Direct Listing by Means of a Non-Offering Prospectus (NOP)
In Canada, a direct listing involves a company going public and listing on an exchange without selling shares through an agent or underwriter as is done in a regular IPO. An NOP includes all the information and financial statements that are required under National Instrument 41-101F1 Information Required in a Prospectus to qualify the distribution of the company’s already outstanding securities to the public. No shares are sold in connection with the transaction, hence the name “non-offering prospectus.” An NOP requires sign-off by both the securities regulators as well as the applicable stock exchange, although the former generally scrutinize the deal more closely than the latter.
This can be an attractive option where the company has sufficient funds to carry out its business plan for a year or more after going public, and where the company already has a capital structure that meets the listing requirements of the exchange on which it intends to list (number of shareholders holding at least a board lot, public float). Companies are often structured from the outset with the intention of conducting a direct listing through NOP.
Steps Involved (Assuming the Process Begins with New Incorporation)
- Incorporate the company
- Capitalize the company
- Planning of capital structure to meet exchange requirements
- Issuing of founder’s shares
- Vending in an asset or business for shares
- Obtaining distribution (private placement rounds possibly including a crowdfunding round to ensure that shares are held by a sufficient number of shareholders)
- Create a board and management team with public company experience
- Obtain audited statements for the company – audit report must be clean
- Prepare the NOP – “full, true, and plain disclosure”
- Prepare listing application documentation to submit to exchange, including personal information forms for insiders
- Clear regulatory review – may involve several rounds of comments with securities commission and stock exchange
- NOP receives final receipt and company becomes a reporting issuer
- Satisfy listing criteria for chosen exchange and type of issuer
NOP Pros and Cons
- Overall cost may be less than RTO (no cost associated with acquiring shell)
- No need to perform due diligence on a shell or face unsuspected liabilities related to the shell down the road
- Shareholder dilution should be less than with RTO
- Timeline can be faster than with RTO (no shareholder meeting required)
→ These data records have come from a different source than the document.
Estimates, from a fitted model

ML-estimated thermal conductivity [W/(m K)]:
rhombohedral Te4MnSn2 (R-3m) | 0.9
LaN0.93P0.07 | 3.3
Er4Ga2S9 | 1.9
NbAsSe5 | 1.3
tetragonal Mg2AgGaS3.68O0.32 (I-42m) | 1.3
CoTa3Se6 | 2.2
Sm2Tm2Lu2Si6O21 | 3.3
TmBr3 | 1.3
BaEr2Ge3O10 | 1.9
Ba6Ca2SnO10 | 1.2
Re0.61W0.39C | 37
Nd1.98O3Sm0.02 | 2.8
Re9Ge3As23 | 5.7
rhombohedral CsCeTe2 (R-3m) | 0.9
Ba3Bi4S9 | 0.69
Dy2Co12P7 | 3.6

Estimates, from a fitted model

Columns: ML-estimated optical dielectric constant; ML-estimated nanoindentation hardness [gigapascals]
SeI4: 8.1 0.55
P4S3I4Cl8: 4.08 0.73
RbMgMn3F15: 2.41 3.33
Co2CO4: 3.53 4.95
SbRu4P12: 16.4 12.7
Ce0.97Ni0.03Fe4P12 (cerium nickel iron phosphide): 22.2 11.7
ordered Al0.875In0.125P: 7.5 6.7
BaCr2As4O14: 3.35 7.2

Estimates, from a fitted model

Columns: ML-estimated fundamental gap [eV]; ML-estimated melting temperature [kelvins]; ML-estimated nanoindentation hardness [GPa]; ML-estimated shear modulus G [GPa]
KAlAs2S7 = 2.52 738 1.35 10
In2AlAs3 = 1.16 1285 4.41 33
Lu0.81Yb0.19VO4 = 3.72 2038 8.0 55
Na3PbFe3S7 = 1.06 1059 1.38 15
TiPbSe3O9 = 3.36 928 3.06 29
K0.9Rb0.1H7C4O6 = 5.74 422 1.23 9
FeAs1.8N0.2Te = 0.37 1012 3.30 33
I0.7Br0.3Cl = 2.11 314 0.68 5.0
Cs2Yb2Ti3S10 = 1.21 1362 2.73 18
OsBiS = 0.59 1498 5.9 80
BaSr2As0.06P1.94O8 (No. 166) = 6.85 1814 4.45 46
BaIn2GeSe6 = 2.11 1162 3.13 17
As6O25P3V = 3.05 991 6.6 41
CsAsO3 = 5.04 887 1.78 11
KInPHO5 = 4.85 1289 3.90 32
TaCo0.15Cu0.85N2 = 1.54 1783 11.2 75
HoKO6Ru2 = 0.46 1639 10.5 64
Co3S3.96Te0.04 = 0.49 1390 5.9 55
Dy0.97Er0.03AlO3 (No. 62) = 7.48 2157 12.9 120
Na0.3Li0.7CaBF6 = 11.43 831 2.11 20
Rb2KScI6 = 2.82 858 0.71 6.0
K2S0.4O0.6 = 2.24 985 0.84 12
RbCLaO3 = 4.78 1350 3.25 22
K4Na2V2GeS10 = 1.77 955 1.65 11
Ge0.9Si0.1O2 (No. 154) = 5.62 1318 7.8 30
CeAgZnAs0.2P1.8 = 0.70 1416 3.71 39
RbGdSe1.88S0.12 = 3.04 1655 1.54 23
GaHg2AgSe4 (No. 121) = 0.59 1057 1.01 17
Gd2Ti2S1.6Se0.4O5 = 1.61 1868 6.0 58
Sb1.98Cr0.02Te3 (No. 166) = 0.25 874 0.71 18
CsRb2MnPrSe4 = 2.23 1237 1.29 12
V1.9Sn0.1O3 = 0.49 1998 13.3 80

Predictions of a model fitted to DFT for materials that may not exist (not calculations)

Formula, Symmetry, Method, Remark, Result
Sc4RhAu3, Pmmm, ML-r2SCAN, -, plasma frequency 5.49 eV
"SiZrNbON glass (22.2 at.% Si, 6.3 at.% Zr, 4.6 at.% Nb, 63.5 at.% O and 3.3 at.% N)", -, ML-r²SCAN+rVV10, a learned potential made the glass, formation energy -2.94 eV/atom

Approximate values from a learned model for real and hypothetical materials:

Within ML-DFT (r2SCAN), the (100) facet of Y3Hf2Zr2N6 (Imm2) is found to have a surface energy of 1.44 J/m². Within ML-r²SCAN+rVV10, the (10-14) facet of Sb2SeCl (R-3m) is found to have a surface energy of 0.22 J/m².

# A fitted model's guesses for possibly hypothetical materials (not first-principles results)

When Ni_i migration in PtNi3 (space group I4/mmm) (path: the easiest) is calculated with ML-r2SCAN on a learned potential's paths, the migration barrier is 0.19 eV.

When silver vacancy hopping in Ag2CdSiS4 (space group Pc) (ion charge: 1, path: the easiest) is calculated with ML-HSE06 on a learned potential's paths, the migration barrier is 0.47 eV.

We ran ML-HSE06 on a learned potential's paths on Sr_i migration in Sr4Ce3TiO12 (space group I4mm) (ion charge: 2, path: the easiest) and found that its migration barrier is 0.53 eV.

We ran ML-r2SCAN+rVV10 on a learned potential's paths on zinc vacancy hopping in Ba2ZnAs2 (space group P1) (ion charge: 2, path: the easiest) and found that its migration barrier is 1.43 eV.

We ran ML-r2SCAN on a learned potential's paths on Co_i migration in MgFeCo2C (space group P4/mmm) (path: the easiest) and found that its migration barrier is 0.77 eV.

We ran ML-HSE06 on a learned potential's paths on calcium vacancy hopping in zinc-blende CaS (ion charge: 2, path: the easiest) and found that its migration barrier is 0.77 eV.

When Cd migration by the interstitial mechanism in Cd8TeSe7 (space group F-43m) (charge: 2, path: the easiest) is calculated with ML-HSE06 on a learned potential's paths, the migration barrier is 0.56 eV.

When C_i migration in B1 PtC (path: the easiest) is calculated with ML-r2SCAN on a learned potential's paths, the migration barrier is 0.99 eV.

We ran ML-HSE06 on a learned potential's paths on sulfur vacancy hopping in CdS (space group P63mc) (ion charge: -2, path: the easiest) and found that its migration barrier is 1.17 eV.

We ran ML-r2SCAN on a learned potential's paths on Pt_i migration in ZrPtSi (space group Pnma) (path: the easiest) and found that its migration barrier is 1.51 eV.

We ran ML-r2SCAN+U on a learned potential's paths on Na migration by the interstitial mechanism in Na14Co2O9 (space group P-3) (charge: 1, path: the easiest) and found that its migration barrier is 0.57 eV.

When cadmium vacancy hopping in BeCd7Te8 (space group F-43m) (ion charge: 2, path: the easiest) is calculated with ML-r2SCAN+rVV10 on a learned potential's paths, the migration barrier is 0.91 eV.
| formula | space group | functional | result |
|---|---|---|---|
| RuSrBa₃ | Pm-3m, cubic | ML-DFT-r2SCAN | elastic constant C12 11 GPa |
| CeSbO₄F | Pnma, orthorhombic | ML-DFT-r2SCAN | frequency of the highest polar LO mode 830 cm⁻¹ |
| InAg₂ScF₈ | P-1, triclinic | ML-r2SCAN and HSE06 | band center of the strongest IR absorption 449 cm⁻¹ |
| Co₃GaMn₈Ho₅Tb₁₅ | P-3m1, trigonal | ML-DFT-r2SCAN | theoretical density 8.36 g/cc |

Neural-network predictions for materials that may not exist

ML-DFT-r2SCAN run on (001) LaAg₅F₈ surface in I4̄m2, from the bulk band edges finished: ionization potential = 6.17 eV
ML-DFT-HSE06 run on PbBr2 in Fm-3m, (331) surface, from the bulk band edges finished: ionization potential = 7.06 eV
ML-DFT-HSE06 run on (110) In₂B₆Te₃PdO₂₂ surface in P4₂/mnm, from the bulk band edges finished: ionization potential = 8.40 eV
ML-DFT-HSE06 run on (101̄4) AlCrF₆ surface in R3̄, from the bulk band edges finished: ionization potential = 10.99 eV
Approximate values from a learned model (not calculations).

Within ML-r²SCAN+rVV10 with HSE06 band edges, La(001) on YF3(001) (β-YF3 structure) is found to have an n-type barrier height of 2.56 eV.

Machine-learning estimates.

According to ML-r2SCAN, Ag₃Mg₆Zn (P2₁/m, monoclinic) has an Im ε_inter at ħω = 0.75 eV of 64.
At the ML-r2SCAN+U level, As₄BaMn₂O₁₄ (P1̄, triclinic) shows a P-wave velocity VP of 4.89 km s⁻¹.
According to ML-r2SCAN, Ag₁₈Hf₈Pd₉Sc₆ (C2/m, monoclinic) has a density ρ of 10.3 g cm⁻³.
At the ML-r2SCAN+rVV10 level, CsCa12BeTe3As7 (P-1) shows a total magnetic moment per atom of 0.000 μB/atom.
At the ML-r2SCAN+U and HSE06 level, GaMgO₅SrY (C2, monoclinic) shows a maximum energy harvesting figure of merit of 1.75 GPa.
At the ML-r2SCAN+rVV10 level, BaCl₆Li₄ (Cmcm, orthorhombic) shows an energy separation ΔE to the next valence band of 0.007 eV.
At the ML-r2SCAN level, AlHf₂Mg₂ (Cmmm, orthorhombic) shows a cohesive energy including spin-orbit coupling of 3.93 eV/atom.
At the ML-r2SCAN level, CuPd₆U (P4/mmm, tetragonal) shows a V/N of 15.7 Å^3/atom.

# Output of a DFT surrogate for known or invented materials

At the ML-r2SCAN+rVV10 with HSE06 band edges level, Cr(110) in contact with YAlO3(100) (orthorhombic perovskite structure) shows a φ_Bn of 2.74 eV.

A fitted model's guesses:

Compound  Symmetry  Method  me* [m0]
tetragonal BiSnF5  I4mm  ML-r²SCAN  0.8
orthorhombic LiTiNbO5  Fmm2  ML-r²SCAN  1.4
tetragonal Mg4MnSe5  P-42m  ML-r2SCAN+rVV10  0.3
tetragonal Li2BaSiS4  I-42m  ML-r²SCAN  0.5
InGa3Co4O12  R-3  ML-r2SCAN+U  2.1
rhombohedral Li3BiTe3  R3c  ML-r2SCAN+rVV10  0.5
orthorhombic Na2SeO4  Pbam  ML-r²SCAN  0.5
monoclinic Ge5CaBr12  C2/m  ML-r2SCAN+rVV10  0.5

- Primary review is with securities commission
- Liability for representations made in a prospectus
- Company has to raise necessary funds and achieve required distribution through private placement rounds
A direct listing can be completed in under six months from time of incorporation, assuming that everything goes smoothly. The fundraising process may take longer than anticipated and depending on the complexity of the business, regulatory review may require additional time. Any issue arising from meeting financial statement requirements can also delay completion.
The above blog post is provided for informational purposes only and has not been tailored to your specific circumstances. This blog post does not constitute legal advice or other professional advice and may not be relied upon as such.